Samuel Pepys

Samuel Pepys

The Unequalled Self

Summary

From the acclaimed author of Charles Dickens: A Life comes a celebrated biography that casts new light on the remarkable diaries of Samuel Pepys.

Samuel Pepys achieved fame as a naval administrator, a friend and colleague of the powerful and learned, a figure of substance. But for nearly ten years he kept a diary which recorded, with unparalleled openness and sensitivity, exactly what it was like to be a young man in Restoration London.

Within and beyond the narrative of his extraordinary career, Claire Tomalin explores Pepys' inner life - his relations with women, his fears and ambitions, his political shifts, his agonies and his delights.
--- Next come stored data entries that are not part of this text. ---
{"compound": "NdPS", "space_group": "Pnma", "system": "H interstitial defect", "method": "ML-r2SCAN with HSE06 band edges", "remark": "further charges may be stable; 4f levels left out", "charge-state transition level (0/1+) referenced to the VBM [eV]": 0.76}
{"compound": "SrHfO3", "space_group": "I4/mcm", "system": "O vacancy", "method": "ML-HSE06", "remark": "further charges may be stable", "charge-state transition level (0/1+) referenced to the VBM [eV]": 4.40}
{"compound": "Sr2NO6H3", "space_group": "P-62m", "system": "interstitial Sr", "method": "ML-HSE06", "remark": "further charges may be stable", "charge-state transition level (0/1+) referenced to the VBM [eV]": 3.30}
{"compound": "Ga2MgO4", "space_group": "P4122", "system": "N dopant on an O site", "method": "ML-HSE06", "remark": "further charges may be stable", "charge-state transition level (0/1+) referenced to the VBM [eV]": 1.27}
{"compound": "Zn2MgS3", "space_group": "Cc", "system": "S antisite on the Mg site", "method": "ML-DD-RSH-CAM", "remark": "further charges may be stable", "charge-state transition level (0/1+) referenced to the VBM [eV]": 1.35}
{"compound": "tetragonal garnet CaGeO3", "system": "W dopant on a Ge site", "method": "ML-HSE06", "remark": "further charges may be stable", "charge-state transition level (0/1+) referenced to the VBM [eV]": 4.02}
{"compound": "CrZnO4", "space_group": "P2/c", "system": "vanadium dopant on a Zn site", "method": "ML-HSE06", "remark": "further charges may be stable", "charge-state transition level (0/1+) referenced to the VBM [eV]": 2.07}
{"compound": "ZnLi4P2", "space_group": "P63mc", "system": "interstitial Li", "method": "ML-r2SCAN+rVV10 with HSE06 band edges", "remark": "further charges may be stable", "charge-state transition level (0/1+) referenced to the VBM [eV]": 1.70}
{"compound": "Ag2LiSbS4", "space_group": "F-43c", "system": "Li vacancy defect", "method": "ML-r2SCAN+rVV10 with HSE06 band edges", "remark": "further charges may be stable", "charge-state transition level (0/1+) referenced to the VBM [eV]": 0.18}
{"compound": "Sr7ZrB6O18", "space_group": "R-3", "system": "Ru dopant on a Zr site", "method": "ML-HSE06", "remark": "further charges may be stable", "charge-state transition level (0/1+) referenced to the VBM [eV]": 0.82}
{"compound": "GeSb4Se8", "space_group": "F-43m", "system": "F dopant on a Se site", "method": "ML-HSE06", "remark": "further charges may be stable", "charge-state transition level (0/1+) referenced to the VBM [eV]": 0.83}
{"compound": "V2ZrK2O8", "space_group": "P-3", "system": "Co dopant on a Zr site", "method": "ML-HSE06", "remark": "further charges may be stable", "charge-state transition level (0/1+) referenced to the VBM [eV]": 0.54}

'A rich, thoughtful and deeply satisfying account' Evening Standard

'Sex, drink, plague, fire, music, marital conflict, the fall of kings, corruption and courage in public life, wars, navies, public execution, incarceration in the Tower: Samuel Pepys's life is full of irresistible material' Guardian

'In Claire Tomalin, Pepys has found the biographer he deserves. Her perceptive, level-headed book finally restores to the life of the diarist its weight and dignity' New Statesman

About the author

Claire Tomalin

Claire Tomalin was literary editor of the New Statesman then the Sunday Times before leaving to become a full-time writer. Her first book, The Life and Death of Mary Wollstonecraft, won the Whitbread First Book Award, and she has since written a number of highly acclaimed and bestselling biographies. They include Jane Austen: A Life, The Invisible Woman, a definitive account of Dickens' relationship with the actress Ellen Ternan, which won three major literary awards, and Samuel Pepys: The Unequalled Self was Whitbread Book of the Year in 2002. In the highly acclaimed Charles Dickens: A Life, she presents a full-scale biography of our greatest novelist. She is married to the writer Michael Frayn.